Ecology and Society (Sep 2010)

Governance for Resilience: CALFED as a Complex Adaptive Network for Resource Management

  • David E. Booher,
  • Judith E. Innes

DOI
https://doi.org/10.5751/ES-03404-150335
Journal volume & issue
Vol. 15, no. 3
p. 35

Abstract

Read online

A study of California's water planning and management process, known as CALFED, offers insights into governance strategies that can deal with adaptive management of environmental resources in ways that conventional bureaucratic procedures cannot. CALFED created an informal policy-making system, engaging multiple agencies and stakeholders.
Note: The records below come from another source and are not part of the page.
First-principles data

Q: What does r²SCAN give for Zr6P2N [C2/m, No. 12]?
A: The elongation of the equilibrium shape is 1.04, the flatness of the equilibrium shape is 1.07, the share of the equilibrium shape on its main form of face is 36.4 %, the mean surface energy of the equilibrium shape is 1.83 J/m², the formation energy of a 5 nm particle is -0.993 eV per atom and the sphericity of the equilibrium shape is 0.93.

Task: estimate the r²SCAN result for MgSeO4 [Cmcm, No. 63].
Answer: elongation of the equilibrium shape 1.004, flatness of the equilibrium shape 1.32, share of the equilibrium shape on its main form of face 43 %, mean surface energy of the equilibrium shape 0.61 J/m², formation energy of a 5 nm particle -1.512 eV per atom and sphericity of the equilibrium shape 0.92

Task: estimate the r²SCAN result for ZrGe [Pnma, No. 62].
Answer: elongation of the equilibrium shape 1.13, flatness of the equilibrium shape 1.007, share of the equilibrium shape on its main form of face 45 %, mean surface energy of the equilibrium shape 1.37 J/m², formation energy of a 5 nm particle -0.660 eV per atom and sphericity of the equilibrium shape 0.90

Task: estimate the r2SCAN+rVV10 result for CuGe2As3 [Cc, No. 9].
Answer: elongation of the equilibrium shape 1.03, flatness of the equilibrium shape 1.02, mean surface energy of the equilibrium shape 0.874 J/m², formation energy of a 5 nm particle 0.092 eV per atom and sphericity of the equilibrium shape 0.96

Task: estimate the r²SCAN result for Pd5Se [C2/m, No. 12] (remark: with most of the surface rearranged).
Answer: elongation of the equilibrium shape 1.09, flatness of the equilibrium shape 1.018, share of the equilibrium shape on its main form of face 40 %, mean surface energy of the equilibrium shape 0.95 J/m², formation energy of a 5 nm particle 0.021 eV per atom and sphericity of the equilibrium shape 0.93

Task: estimate the r²SCAN result for CrNi6In [P4/mmm, No. 123].
Answer: elongation of the equilibrium shape 1, flatness of the equilibrium shape 1.16, mean surface energy of the equilibrium shape 1.92 J/m², formation energy of a 5 nm particle 0.173 eV per atom, sphericity of the equilibrium shape 0.93 and share of the equilibrium shape on {001} 15.1 %

Q: What does r²SCAN give for Pb3(PO4)2 [C2/c, No. 15]?
A: The elongation of the equilibrium shape is 1, the flatness of the equilibrium shape is 1.46, the share of the equilibrium shape on its main form of face is 35 %, the mean surface energy of the equilibrium shape is 0.36 J/m², the formation energy of a 5 nm particle is -2.021 eV per atom and the sphericity of the equilibrium shape is 0.892.

Task: estimate the r²SCAN result for SrZnO2 [Pnma, No. 62].
Answer: elongation of the equilibrium shape 1.01, flatness of the equilibrium shape 1.01, share of the equilibrium shape on its main form of face 38 %, mean surface energy of the equilibrium shape 0.933 J/m², formation energy of a 5 nm particle -2.217 eV per atom and sphericity of the equilibrium shape 0.91

Task: estimate the r²SCAN result for Zr2Zn2In [Cmmm, No. 65].
Answer: elongation of the equilibrium shape 1.09, flatness of the equilibrium shape 1.027, share of the equilibrium shape on its main form of face 38 %, mean surface energy of the equilibrium shape 1.61 J/m², formation energy of a 5 nm particle -0.172 eV per atom and sphericity of the equilibrium shape 0.94

Task: estimate the r2SCAN+rVV10 result for Sc4O5 [I4/m].
Answer: elongation of the equilibrium shape 1, flatness of the equilibrium shape 1.02, share of the equilibrium shape on its main form of face 43 %, mean surface energy of the equilibrium shape 1.406 J/m², formation energy of a 5 nm particle -3.410 eV per atom and sphericity of the equilibrium shape 0.90

Task: estimate the r2SCAN+U result for Ba2CuScO4 [P4/mmm, No. 123].
Answer: elongation of the equilibrium shape 1.19, flatness of the equilibrium shape 1, share of the equilibrium shape on its main form of face 46 %, mean surface energy of the equilibrium shape 0.94 J/m², formation energy of a 5 nm particle -2.745 eV per atom and sphericity of the equilibrium shape 0.95

Q: What does r2SCAN+rVV10 give for Cs2Pd3S4 [Fmmm, No. 69]?
A: The elongation of the equilibrium shape is 1.08, the flatness of the equilibrium shape is 4.65, the share of the equilibrium shape on its main form of face is 69 %, the mean surface energy of the equilibrium shape is 0.40 J/m², the formation energy of a 5 nm particle is -0.776 eV per atom and the sphericity of the equilibrium shape is 0.64.

Task: estimate the r²SCAN result for ScZr2N3 [Immm, No. 71].
Answer: elongation of the equilibrium shape 1.02, flatness of the equilibrium shape 1.003, mean surface energy of the equilibrium shape 1.57 J/m², formation energy of a 5 nm particle -1.880 eV per atom and sphericity of the equilibrium shape 0.81

Task: estimate the optB86b-vdW result for LiCuAl2Te4 [I-4].
Answer: elongation of the equilibrium shape 1.205, flatness of the equilibrium shape 1, share of the equilibrium shape on its main form of face 45 %, mean surface energy of the equilibrium shape 0.50 J/m², formation energy of a 5 nm particle -0.385 eV per atom and sphericity of the equilibrium shape 0.92

Q: What does r2SCAN+rVV10 give for La10Pb3Sb3 [P-62m, No. 189]?
A: The elongation of the equilibrium shape is 1, the flatness of the equilibrium shape is 1.15, the share of the equilibrium shape on its main form of face is 35 %, the mean surface energy of the equilibrium shape is 0.95 J/m², the formation energy of a 5 nm particle is -0.711 eV per atom and the sphericity of the equilibrium shape is 0.96.

Q: What does r²SCAN give for sanmartinite (ZnWO4)?
A: The elongation of the equilibrium shape is 1.07, the flatness of the equilibrium shape is 1.721, the share of the equilibrium shape on its main form of face is 28 %, the mean surface energy of the equilibrium shape is 0.69 J/m², the formation energy of a 5 nm particle is -2.077 eV per atom and the sphericity of the equilibrium shape is 0.89.

Q: What does r²SCAN give for Y2TiN3 [Immm]?
A: The elongation of the equilibrium shape is 1.01, the flatness of the equilibrium shape is 1.016, the mean surface energy of the equilibrium shape is 1.04 J/m², the formation energy of a 5 nm particle is -1.676 eV per atom and the sphericity of the equilibrium shape is 0.82.

Task: estimate the r2SCAN+rVV10 result for Ba2In2Sb3 [C2/m].
Answer: elongation of the equilibrium shape 1.02, flatness of the equilibrium shape 1.129, share of the equilibrium shape on its main form of face 14 %, mean surface energy of the equilibrium shape 0.50 J/m², formation energy of a 5 nm particle -0.665 eV per atom and sphericity of the equilibrium shape 0.94

Q: What does r²SCAN give for Sc3Se2S2 [C2/m, No. 12]?
A: The elongation of the equilibrium shape is 1.02, the flatness of the equilibrium shape is 1.191, the share of the equilibrium shape on its main form of face is 61 %, the mean surface energy of the equilibrium shape is 0.51 J/m², the formation energy of a 5 nm particle is -1.997 eV per atom and the sphericity of the equilibrium shape is 0.83.

Task: estimate the r²SCAN result for Hf3MoZn2 [Cmmm].
Answer: elongation of the equilibrium shape 1.03, flatness of the equilibrium shape 1.1, mean surface energy of the equilibrium shape 2.034 J/m², formation energy of a 5 nm particle 0.069 eV per atom and sphericity of the equilibrium shape 0.95

Task: estimate the r2SCAN+rVV10 result for Nb5Sb4 [I4/m].
Answer: elongation of the equilibrium shape 1.75, flatness of the equilibrium shape 1, share of the equilibrium shape on its main form of face 63 %, mean surface energy of the equilibrium shape 1.214 J/m², formation energy of a 5 nm particle -0.157 eV per atom and sphericity of the equilibrium shape 0.86

Task: estimate the r2SCAN+rVV10 result for Li4Ce3Ge4 [Immm, No. 71].
Answer: elongation of the equilibrium shape 1.1, flatness of the equilibrium shape 1.01, share of the equilibrium shape on its main form of face 28 %, mean surface energy of the equilibrium shape 1.204 J/m², formation energy of a 5 nm particle -0.509 eV per atom and sphericity of the equilibrium shape 0.95

Q: What does r2SCAN+rVV10 give for CsSbTeO6 [Imma, No. 74]?
A: The elongation of the equilibrium shape is 1.04, the flatness of the equilibrium shape is 1.02, the share of the equilibrium shape on its main form of face is 39 %, the mean surface energy of the equilibrium shape is 1.19 J/m² and the formation energy of a 5 nm particle is -1.459 eV per atom.

Task: estimate the r2SCAN+rVV10 result for Cu2ZnSnTe2Se2 [C2, No. 5].
Answer: elongation of the equilibrium shape 1.04, flatness of the equilibrium shape 1.114, mean surface energy of the equilibrium shape 0.52 J/m², formation energy of a 5 nm particle -0.239 eV per atom and sphericity of the equilibrium shape 0.94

The research is built on data from 5 years of field work that included interviews with participants, review of documents, and observation of meetings. We argue that CALFED can be seen as a self-organizing complex adaptive network (CAN) in which interactions were generally guided by collaborative heuristics. The case demonstrates several innovative governance practices, including new practices and norms for interactions among the agents, a distributed structure of information and decision making, a nonlinear planning method, self-organizing system behavior, and adaptation. An example of a resulting policy innovation, a method to provide real-time environmental use of water while protecting a reliable supply of water for agricultural and urban interests, is described. We outline how ideas about complex adaptive network governance differ from ideas about traditional governance. These differences result in ongoing tension and turbulence as they do for other self-organizing governance processes that operate in a context of traditional governance.